» **Text provided**:
A Family Connection to HOME – Article by Karen Hendriks

My new picture book HOME was inspired by my family heritage. While writing Home and researching facts and history I discovered more about my family heritage then I could ever imagine.

I had always felt that there was a deep sadness inside my Oma from the loss of her family home in Wunschendorf, Czechoslovakia. She was an only child and was born in the home like her mum was. I also found out that my own mum was born in the village. Wunschendorf was once a village with over a hundred houses and many hundreds of residents. When I looked at an old photo of the village I could clearly see the family home, and that’s when I thought, ‘Wow, this is real.’ In 1946, after World War Two, Wunschendorf’s entire ethnic German population was forced to leave. This included my Mum as a baby, my grandmother and great grandmother. Expelled, they walked with only what they could carry from the mountains to Germany – never to be able to return again. I looked at old footage of expelled Sudeten Germans walking, some being placed into cattle trains, some shot, others hanging from lamp posts. It hit me hard, this wasn’t just looking at some history. It became real and raw and this is what I put into the words of Home. Today, there isn’t much evidence of Wunschendorf – the village has almost disappeared, even its name. It is now called Srbska. But I had the village in my heart and its loss when I was writing Home.

After World War Two, many people travelled from Europe to Australia to find work and to begin a new life, arriving with only the desire for freedom and the opportunity to prosper. My Mum’s family was one of those families that bravely chose to travel to Australia by sea after passing all the required tests and being approved by the Australian government. They too, had decided to leave behind the tears of war for new beginnings. Posters at that time in Europe showed Australia was offering a new life and passage by sea and this features in Home.

» **What to produce**:
List every country that is mentioned by name in the article about the picture book HOME.

» **The data**:
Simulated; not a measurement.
{"material": "Pnnm RuAs₂(101) on I-42m Cu₂CdSnTe₄(001)", "family": "junctions of semiconductors and insulators", "design": {"substrate": "Cu2CdSnTe4", "film": "RuAs2", "fit": 1}, "method": "One abrupt interface between two stoichiometric slabs in vacuum, at 0 K, with the film strained to the substrate. Indices are on the axes of each space group's standard setting. Each crystal was relaxed beforehand in r²SCAN+rVV10 in VASP. The learned potential PET-MAD ranked its faces and endings, and with D3 chose the arrangement, and but for magnetic metals and some other magnets set the film's thinning and inner displacements and each slab's far face, which DFT holds as they are. r²SCAN+rVV10 in our DFT code (PAW, 480 eV, dipole correction) relaxed up to 6 Å on each side of the interface, and the same atoms of each slab alone, for up to three pairs of endings. The values are those of the pair with the highest work of separation less the cost of its two cuts, which is the potential's less what the bare slabs gain in DFT. Band edges are those of the unstrained bulk crystals in HSE06, plus any spin–orbit shift from r²SCAN in VASP, lined up by the atoms' potentials in each slab's middle, and followed to the interface along any field there.", "check_against_measurements": {"summary": "The valence offsets were compared with published measurements on 103 pairs, whatever face was measured, and the conduction offsets on 40, many of them derived from measured gaps. They were 0.91 and 0.93 eV off (root mean square). Half of the valence offsets were within 0.38 eV, but 19 missed by over 1 eV, and the worst by 3.9 eV. Sorted afterwards, those with a face that is said to be made neutral by a partly filled plane, or with a warning of a field, did no better than predicting no change, and those with a gap of over 6 eV were about 1.2 eV off. The work and the dipole are unchecked. About a fifth of the library was added after this comparison: most of its magnets, ordered alloys and semimetals, every crystal of over 24 atoms, and those with Pr, Nd or a noble gas.", "properties": {"valence offset": {"bar": "missed, with a mean error in a change of 0.92 eV, against a bar of 0.35 and 1.76 for predicting no change", "least_change_taken_as_resolved": "0.95 eV"}, "conduction offset": {"bar": "missed, with a mean error in a change of 0.70 eV, against a bar of 0.35 and 1.42 for predicting no change", "least_change_taken_as_resolved": "0.95 eV"}}}, "warnings": ["Spin–orbit coupling may close or invert Cu₂CdSnTe₄'s gap, which these edges don't allow for, so they may be out by a few tenths of an eV.", "Nothing tests how far the two crystals would react in time, or whether this interface could be grown. Other faces, endings or oxygen contents can give very different values."], "caution": "Some of these results are doubtful; see the notes after them.", "substrate": {"formula": "Cu2CdSnTe4", "space_group": "I-42m", "lattice_lengths_A": [6.214, 6.214, 12.35], "face": "(001)", "cells_in_the_ending": 1, "outer_planes_before_relaxing": "Cu, Te₂ at 1.3 Å (the cut goes through a plane of Cu₂, and leaves it partly filled, with Cu)", "on_the_relaxed_bare_face": "each element's outermost atom lies at a depth of 0.0 Å for Te, 0.0 Å for Cu, 1.7 Å for Cd and 1.8 Å for Sn", "hse06_gap_eV": 0.51, "r2scan_rvv10_gap_without_spin_orbit_coupling_eV": 0.17, "spin_orbit_coupling_included": true, "bare_ionisation_energy_eV": 4.87, "bare_electron_affinity_eV": 4.36}, "film": {"formula": "RuAs2", "space_group": "Pnnm", "lattice_lengths_A": [5.427, 6.193, 2.992], "face": "(101)", "cells_in_the_ending": 1, "outer_planes_before_relaxing": "As₂, Ru₂ at 0.4 Å, As₂ at 0.9 Å, As₂ at 2.6 Å", "on_the_relaxed_bare_face": "each element's outermost atom lies at a depth of 0.0 Å for As and 0.4 Å for Ru", "note": "The lattice lengths are the unstrained crystal's, and the bare levels the strained film's.", "hse06_gap_eV": 1.0, "r2scan_rvv10_gap_without_spin_orbit_coupling_eV": 0.62, "spin_orbit_coupling_included": true, "bare_ionisation_energy_eV": 5.33, "bare_electron_affinity_eV": 4.33}, "fit": "1 cell of RuAs₂(101) on 1 of Cu₂CdSnTe₄(001), with [10-1] along [100], in 38.6 Å² and 86 atoms; the film is strained by +0.3% and +0.3% in the plane and −0.1% along its normal", "values": {"valence_offset_eV": -0.41, "conduction_offset_eV": 0.08, "work_of_separation_J_per_m2": 1.32, "shortest_distance_across_A": 2.51, "interface_dipole_eV": 0.05, "alignment": "between types I and II, as the two conduction edges are nearly level"}, "standard_errors": {}, "definitions": {"valence_offset_eV": "The film's valence edge less the substrate's.", "conduction_offset_eV": "The film's conduction edge less the substrate's.", "work_of_separation_J_per_m2": "The energy to part the interface into two relaxed slabs, with the film still strained.", "shortest_distance_across_A": "The shortest distance between an atom of the substrate and one of the film.", "interface_dipole_eV": "How far joining raises the film's levels against the substrate's, from where a common vacuum level puts them."}, "search": ["the learned potential PET-MAD, with D3's dispersion, relaxed 32 placings, and has a work of separation of 1.27 J/m² for this one", "Cu₂CdSnTe₄ ends, before relaxing and in one cell of its face, in Cu, Te₂ at 1.3 Å (the cut goes through a plane of Cu₂, and leaves it partly filled, with Cu)", "RuAs₂ ends, before relaxing and in one cell of its face, in As₂, Ru₂ at 0.4 Å, As₂ at 0.9 Å, As₂ at 2.6 Å"], "other_endings": [], "bonding": "shortest distance across 2.51 Å (As–Cu, the film's atom first); contacts within 1.17 times their covalent radii and 0.7 Å of both atoms' shortest: As–Cu 5.2 per nm² at 2.51–2.53 Å, Ru–Cu 2.6 per nm² at 2.67 Å, Ru–Te 5.2 per nm² at 2.69–2.71 Å", "structure": {"cell_A": [[6.214, 0.0, 0.0], [0.0, 6.214, 0.0], [0.0, 0.0, 60.48]], "symbols": "Cu Te Te Cd Sn Te Te Cu Cu Te Te Cd Sn Te Te Cu Cu Te Te Cd Sn Te Te Cu Cu Te Te Cd Sn Te Te Cu As As Ru Ru As As As As Ru Ru As As As As Ru Ru As As As As Ru Ru As As As As Ru Ru As As As As Ru Ru As As As As Ru Ru As As As As Ru Ru As As As As Ru Ru As As", "substrate_atoms": 32, "positions_from_the_learned_potential_A": [[3.11, 0.03, 7.41], [4.88, 1.68, 7.41], [1.37, 4.56, 7.41], [3.1, 3.1, 9.12], [6.21, 6.21, 9.19], [1.55, 1.54, 10.93], [4.66, 4.67, 10.92], [0.0, 3.11, 12.25], [3.11, 0.0, 12.25], [1.57, 4.65, 13.59], [4.65, 1.57, 13.59], [0.0, 0.0, 15.34], [3.11, 3.11, 15.34], [4.65, 4.65, 17.09], [1.57, 1.57, 17.09], [3.11, 0.0, 18.43], [0.0, 3.11, 18.43], [4.67, 1.54, 19.76], [1.54, 4.67, 19.76], [3.11, 3.11, 21.51], [0.0, 0.0, 21.51], [1.54, 1.54, 23.27], [4.67, 4.67, 23.27], [0.0, 3.11, 24.6], [3.11, 0.0, 24.6], [1.6, 4.61, 25.88], [4.56, 1.64, 25.95], [0.04, 0.15, 27.54], [2.97, 3.06, 27.91], [5.29, 4.23, 29.22], [2.27, 0.39, 29.29], [0.94, 2.56, 29.58], [6.17, 5.14, 53.06], [3.06, 0.32, 53.07], [0.82, 1.11, 52.61], [3.93, 4.35, 52.6], [1.67, 3.43, 52.49], [4.78, 2.02, 52.49], [4.71, 5.12, 50.51], [1.61, 0.35, 50.51], [5.52, 1.19, 50.09], [2.41, 4.27, 50.09], [0.15, 3.44, 49.69], [3.26, 2.02, 49.69], [3.24, 5.11, 47.94], [0.14, 0.35, 47.94], [4.06, 1.18, 47.5], [0.95, 4.28, 47.5], [4.87, 3.45, 47.05], [1.77, 2.01, 47.05], [1.8, 5.11, 45.33], [4.91, 0.35, 45.32], [2.61, 1.18, 44.88], [5.72, 4.28, 44.88], [3.42, 3.45, 44.44], [0.32, 2.01, 44.44], [0.35, 5.11, 42.71], [3.46, 0.35, 42.71], [1.16, 1.18, 42.26], [4.27, 4.28, 42.26], [1.97, 3.45, 41.82], [5.09, 2.01, 41.82], [5.11, 5.11, 40.09], [2.01, 0.35, 40.09], [5.93, 1.18, 39.65], [2.82, 4.28, 39.65], [0.53, 3.45, 39.2], [3.64, 2.01, 39.2], [3.67, 5.11, 37.47], [0.56, 0.35, 37.47], [4.48, 1.18, 37.03], [1.37, 4.28, 37.03], [5.29, 3.45, 36.58], [2.19, 2.01, 36.58], [2.21, 5.12, 34.86], [5.31, 0.34, 34.86], [3.03, 1.17, 34.41], [6.13, 4.29, 34.43], [3.84, 3.46, 33.99], [0.73, 2.0, 33.98], [0.75, 5.12, 32.22], [3.87, 0.3, 32.2], [1.63, 1.19, 31.81], [4.71, 4.24, 31.86], [2.4, 3.49, 31.39], [5.55, 1.99, 31.54]], "relaxed_positions_A": [[3.11, 0.03, 7.41], [4.88, 1.68, 7.41], [1.37, 4.56, 7.41], [3.1, 3.1, 9.12], [6.21, 6.21, 9.19], [1.55, 1.54, 10.93], [4.66, 4.67, 10.92], [0.0, 3.11, 12.25], [3.11, 0.0, 12.25], [1.57, 4.65, 13.59], [4.65, 1.57, 13.59], [0.0, 0.0, 15.34], [3.11, 3.11, 15.34], [4.65, 4.65, 17.09], [1.57, 1.57, 17.09], [3.11, 0.0, 18.43], [0.0, 3.11, 18.43], [4.67, 1.54, 19.76], [1.54, 4.67, 19.76], [3.11, 3.11, 21.51], [0.0, 0.0, 21.51], [1.54, 1.54, 23.27], [4.67, 4.67, 23.27], [0.0, 3.11, 24.6], [3.11, 0.0, 24.6], [1.62, 4.6, 25.89], [4.55, 1.65, 25.96], [0.09, 0.2, 27.51], [2.97, 3.07, 27.94], [5.3, 4.26, 29.17], [2.32, 0.42, 29.27], [0.89, 2.54, 29.53], [6.17, 5.17, 53.0], [3.07, 0.35, 53.0], [0.83, 1.14, 52.54], [3.93, 4.39, 52.53], [1.67, 3.47, 52.42], [4.78, 2.06, 52.42], [4.71, 5.15, 50.44], [1.61, 0.38, 50.44], [5.52, 1.22, 50.02], [2.41, 4.31, 50.02], [0.15, 3.47, 49.62], [3.26, 2.06, 49.62], [3.25, 5.15, 47.87], [0.15, 0.39, 47.87], [4.06, 1.21, 47.43], [0.95, 4.32, 47.43], [4.87, 3.48, 46.98], [1.77, 2.05, 46.98], [1.8, 5.15, 45.26], [4.91, 0.39, 45.25], [2.62, 1.21, 44.81], [5.72, 4.32, 44.81], [3.43, 3.48, 44.37], [0.32, 2.05, 44.37], [0.35, 5.15, 42.64], [3.46, 0.39, 42.64], [1.17, 1.21, 42.19], [4.27, 4.32, 42.19], [1.98, 3.48, 41.75], [5.09, 2.05, 41.75], [5.12, 5.15, 40.02], [2.02, 0.39, 40.02], [5.93, 1.21, 39.58], [2.82, 4.32, 39.58], [0.53, 3.48, 39.13], [3.64, 2.05, 39.13], [3.67, 5.15, 37.4], [0.57, 0.39, 37.4], [4.49, 1.21, 36.96], [1.38, 4.32, 36.96], [5.3, 3.48, 36.51], [2.19, 2.05, 36.51], [2.21, 5.16, 34.79], [5.32, 0.38, 34.79], [3.04, 1.21, 34.33], [6.14, 4.33, 34.36], [3.83, 3.5, 33.92], [0.74, 2.05, 33.93], [0.72, 5.16, 32.14], [3.83, 0.32, 32.12], [1.61, 1.24, 31.75], [4.69, 4.27, 31.8], [2.37, 3.52, 31.3], [5.52, 2.02, 31.44]], "largest_force_eV_per_A": 0.054}, "notes_on_the_results": {"known_limit": "Our DFT code often warns that a k-mesh, which is shifted off Γ, lacks the crystal's symmetry. For 107 bulk crystals with that warning, the HSE06 gaps were within 0.1 eV of VASP's. Its effect on the slabs is untested. ", "warnings": ["Cu₂CdSnTe₄'s bare levels, and so the dipole, are those of its partly filled plane, and may be far from a real surface's. So may the line-up, where the crystals hardly bond.", "The slab of RuAs₂ carries a field, by which its levels are put 0.21 eV lower at the interface than in its middle. The values are less sure for that.", "Alone, the slab of RuAs₂ has states deep in its gap, as a face that isn't fully reconstructed does. Its bare levels, the dipole and the work may therefore be far from a real surface's, and so may the line-up where the crystals hardly bond.", "The joined cell has next to no gap in r²SCAN, so the offsets depend on how the states there are filled.", "The joined cell has rearranged, moving an atom of Cu in Cu₂CdSnTe₄ by 1.6 Å, and another search could end elsewhere.", "Alone, the slab of Cu₂CdSnTe₄ has rearranged, moving an atom of Cu by 1.3 Å. Its bare levels are that slab's, and the work is measured against it."]}, "run_times": ["structure search with the learned potential PET-MAD and D3 (86 atoms): 151 s on 16 vCPUs (AMD EPYC).", "r²SCAN+rVV10 potentials and edges of a bulk crystal in our DFT code, 2 runs (6 to 8 atoms): 8 to 9 s each on 16 vCPUs (AMD EPYC).", "HSE06 band edges of a bulk crystal in our DFT code, 2 runs (6 to 8 atoms): 8 to 22 s each on 16 vCPUs (AMD EPYC, Intel Xeon).", "r²SCAN+rVV10 relaxation of a slab in our DFT code, 3 runs (32 to 86 atoms): 60 to 1,897 s each on 16 vCPUs (Intel Xeon).", "r²SCAN+rVV10 single point of a slab in our DFT code, 3 runs (32 to 86 atoms): 33 to 417 s each on 16 vCPUs (Intel Xeon)."]}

» **Task result**:
The countries mentioned by name are Czechoslovakia, Germany and Australia.